Wrong. Spam exists because it's easy and cheap to do. Seedy companies sign onto spamming millions. It's very, very easy for me to grab domain names off the net. From there, I use a similiar approach to "dictionary attakcs" on passwords. I have a rather lengthy (and I do mean lengthy) list of "username"@x.com, or .net. or .org. or the country codes. I screw with my headers of the e-mail, and fire off 15 million e-mails across a weekend. Now a days, this is an archaic method. These guys "offshore" their servers, move IP's (networks), hit unwary junior admins and exploit old sendmail and misconfigured mail servers, not to even mention trick local ISP mail servers into cranking out 100's of 1000's of forwarding e-mails.
Try this sometime, make up an obscure e-mail addr at any of the major free webmail services. YOU WILL GET SPAMMED within 48 hours, even if you don't use the account at all. I hate spam for one reason only. It uses resources that it does not technically own...Think about this. You'd be pissed if 100's of vacuum cleaner salesmen were driving up and down your driveway wouldn't you? Well, you should, you are paying for that driveway. It's not theirs.

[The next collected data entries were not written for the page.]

DFT results

r2SCAN predicts that Pd3AgAu4 (I4/mmm) has a unscreened plasma energy of free electrons of 5.42 eV, a least unscreened plasma energy over polarisations of 4.79 eV, a plasmonic quality −ε1/ε2 at 633 nm of 0.54, a sunlight absorbed by an opaque piece of 34 %, a daylight through a 10 nm film of 31 % and a width of hyperbolic range of 0.00 eV. r2SCAN predicts that Pd8GaSn2 (Immm) has a unscreened plasma energy of free electrons of 4.92 eV, a least unscreened plasma energy over polarisations of 4.67 eV, a plasmonic quality −ε1/ε2 at 633 nm of 0.42, a sunlight absorbed by an opaque piece of 35 %, a daylight through a 10 nm film of 26 % and a width of hyperbolic range of 0.00 eV. r²SCAN+rVV10 gives La6CSe5 (C2/m) a unscreened plasma energy of free electrons of 3.64 eV, a least unscreened plasma energy over polarisations of 3.52 eV, a lowest plasmon of 1.65 eV, a width of clear window above plasmon of 0.00 eV, a sunlight absorbed by an opaque piece of 57 % and a daylight through a 10 nm film of 73 %. r2SCAN gives LaAu2Sn3 (C2/m) a unscreened plasma energy of free electrons of 2.91 eV, a least unscreened plasma energy over polarisations of 2.40 eV, a lowest plasmon of 12.59 eV, a plasmonic quality −ε1/ε2 at 633 nm of 0.28, a sunlight absorbed by an opaque piece of 37 % and a daylight through a 10 nm film of 20 %.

DFT results

CuAuMnGeSe4 in I-4, no. 82
functional: PET-OMat-S (machine-learned potential)
remark: doubtful: the cell and its end members may not have kept one structure
excess enthalpy over a mechanical mixture of I-42m Cu2MnGeSe4 and I-42m Au2MnGeSe4: 0.855 meV per atom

DFT results

An O atom (bonded to 2 Ga and 1 Zn; 3.55 Å from the defect) at an O vacancy (charge 0; the missing O was bonded to 1 In and 2 Ga; nearest metals Ga at 1.6 Å, Ga at 1.6 Å, In at 2.7 Å, Ga at 3.2 Å and Zn at 3.3 Å) in amorphous In-Ga-Zn oxide (In:Ga:Zn = 2:1:2) was studied in r2SCAN meta-GGA (remark: not checked against measurements; a learned potential made the glass; with the core hole its sign may differ), where its O 1s binding energy shift without final-state effects, relative to the O average in the defect-free film equals -0.20 eV and its O 1s BE shift (initial state only, same atom, defective minus pristine) equals 0.15 eV.

Within r2SCAN meta-GGA, an O atom (bonded to 3 In at 2.03 to 2.11 Å) in amorphous In2O3 (quenched, defect-free, sample ID 4) (remark: such values missed their lab check; a learned potential made the glass) is found to have a C_Q(¹⁷O) of 2.95 MHz and an EFG asymmetry parameter η of 0.78.

An O atom (bonded to 2 Ga and 1 Zn; 2.31 Å from the defect) at interstitial H (charge +1; as a hydroxyl; nearest metals In at 2.5 Å, Zn at 2.5 Å, Zn at 2.7 Å, Zn at 2.7 Å and In at 2.7 Å) in a-InGaZnO4 cooled at a rate of 270 × 10¹² K/s was studied in r2SCAN meta-GGA (remark: not checked against measurements; a learned potential made the glass; without the cell's charged background, about 0.2 eV higher per unit of positive charge; with the core hole its sign may differ), where its O 1s binding energy shift without final-state effects, relative to the O average in the defect-free film equals -0.08 eV and its O 1s BE shift (initial state only, same atom, defective minus pristine) equals 0.16 eV.

Within RPA@PBEsol//r2SCAN+rVV10, HF on a Si(100)-(2×1) slab whose dimer atoms each carry one Cl (molecular adsorption, coverage 0.85 nm⁻²) (remark: not checked against measurements) is found to have a ΔE_ads (negative means binding) of -0.10 eV.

The alternative is a gubment solution which will involve a tax of some sort and loss of freedom.
That has everything to do with it. I have two mailbox accounts that come directly to my computer. One is the old one from my former internet provider that was acquired by a new outfit. It's chock full of spam. Eight of eight messages tonight were spam. My new one, which I've had for about six months, has one new mail in it. It's legit.

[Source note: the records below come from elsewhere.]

Calculated properties

Na₃VO₄ (sodium orthovanadate) (I4̄2m, tetragonal), no spin by DFT-r2SCAN → density 2.79 g/cm³, cohesive energy 4.70 eV/atom; vs observed: Na3VO4 (cubic): density = 2.722 g/cm³
Na₂SiB₃ (R3̄m, rhombohedral) by DFT-PBE → volume 14.9 Å³/atom
LuCd₂TaO₆ (R3, rhombohedral) by r2SCANh → energy of formation -2.60 eV/atom
Sr₂SiO₄ (strontium orthosilicate) (Fddd, orthorhombic), no spin by DFT-r2SCAN → energy of formation -3.24 eV/atom; vs observed: Sr2SiO4 (phase not stated): formation enthalpy = -3.4097 eV/atom (298 K)
sulvanite-type Cu3NbS4 (P-43m) by DFT-HSE06 → energy of formation -0.74 eV/atom
LiLu₂NbO₆ (Pmn2₁, orthorhombic) by DFT-HSE06 → calculated band gap 5.24 eV
PdPtS₂ (Pmmm, orthorhombic) by rev-vdW-DF2 → volume 18.8 Å³/atom
NaCaFe₄P₄ (Cmmm, orthorhombic) by r2SCAN+rVV10 → energy of formation -0.59 eV/atom
CeNi₄Pb (F4̄3m, cubic) by DFT-r2SCAN → volume 15.0 Å³/atom
He2NiO2 (R-3m) by r2SCAN+rVV10 → density 2.66 g/cm³, cohesive energy 2.66 eV/atom
ZnSn₂Cl₆ (P2₁/c, monoclinic) by r2SCAN+rVV10 → volume 24.3 Å³/atom
Ti₅CuAs₃ (P6₃/mcm, hexagonal) by DFT-r2SCAN → net moment 0.00 μB/atom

Computed values

formula	space group	system	theory	result
MnAu2	I4/mmm	-	optB86b-vdW	calculated band gap 0.00 eV
LaYTaNbO8	P2	+1.5% biaxial strain in the (001) plane	CHGNet 0.3.0+D3(BJ) (machine-learned potential)	volume 13.3 Å³/atom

I learned my lesson. I never put my new email address into any website asking for my email address. I save it for family, friends, and private individuals with a need to know. I have never ONCE had a piece of spam in it.

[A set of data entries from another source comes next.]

Calculated properties

At the PET-MAD-S 1.6 (machine-learned potential) level, V substituting for Ti in ZrTiN2 (R-3m) (1 in 7) shows a substitution energy of 1.67 eV.

At the MACE-MPA-0 (machine-learned potential) level, phosphorus at the tellurium position (P_Te) in MoSeTe (P63mc, hexagonal) (1/8 substitution) (remark: doubtful: it includes the strain energy of another functional's geometry) shows a substitution energy of 0.34 eV.

According to GGA-PBE, oxygen at the carbon position (O_C) in WHfCGe (R3m, rhombohedral) (1/7 substitution) (remark: doubtful: it includes the strain energy of another functional's geometry) has a substitution energy of -1.14 eV.

According to PET-OMat-S+D3(BJ) (machine-learned potential), bromine at the chlorine position (Br_Cl) (next to 2 K and 4 Rb) in potassium rubidium chloride (K2RbCl3) (I4/mmm, tetragonal) (1/15 substitution) has a substitution energy of 0.51 eV.

According to SevenNet-l3i5 (machine-learned potential), Cd substituting for Al in V3Al (Pm-3n) (1 in 8) has a substitution energy of 1.47 eV.

At the DFT-LDA level, P substituting for As in a sheet of WAsBr (under +2% of biaxial strain in its plane, 1 in 12) (remark: doubtful: it includes the strain energy of another functional's geometry) shows a substitution energy of -0.16 eV.

At the r²SCAN level, Pb substituting for In (site 3 of 3) in In5P3As2 (Cm) (1 in 15) shows a substitution energy of 1.53 eV.

According to PET-OMat-S (machine-learned potential), cesium at the potassium position (Cs_K) in potassium sodium bromide (K2Na3Br5) (I4/mmm, tetragonal) (1/10 substitution) has a substitution energy of 0.31 eV.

Seriously, the problem comes from the essentially zero incremental cost of each email. That's why people aren't nearly as offended by physical junk mail as we are by SPAM email. I think the best solution is systemic: Change the mail protocol so that each pop3 mailbox can charge a fee for incoming messages.
I'm not sure how mail works exactly, but I think when you send an email message, your ISP's smtp server, which is usually running Sendmail, logs on to the pop3 server program that's running on the recipient's box. Let's say the recipient's ISP has set a $0.01 charge for each incoming email. The sending mail server could decide whether or not to send the mail to the recipient at that price. If they accept, then the sending ISP gets charged for the email, and presumably they'd pass on the cost to the spammer. If the sending ISP doesn't pay up, then their IP addresses go on a blacklist just like SPAM-friendly ISPs go on blacklists today.
The incoming charge could be set by the ISP, in which case it's part of their competitive appeal: "We charge less for incoming mail than anyone else - you'll get all your mail!" vs. "We charge more for incoming mail - you'll get less SPAM!" Or maybe the individual user could set their own price. I could set mine at 0.5 cents per message, or maybe I'd go for a full 5 cents per if I'm particularly proud of my address. Or my ISP could let me charge different prices for different senders - free for mail coming from Mom or from my subscribed mail lists, but a penny each otherwise.
Doing something like this would stop the SPAM problem very quickly. What little unsolicited email that remained would be a lot higher quality, since they'd have to go back to targeting their email lists to only the people who are most likely to appreciate the offer. Just like physical junk mailers have to do today.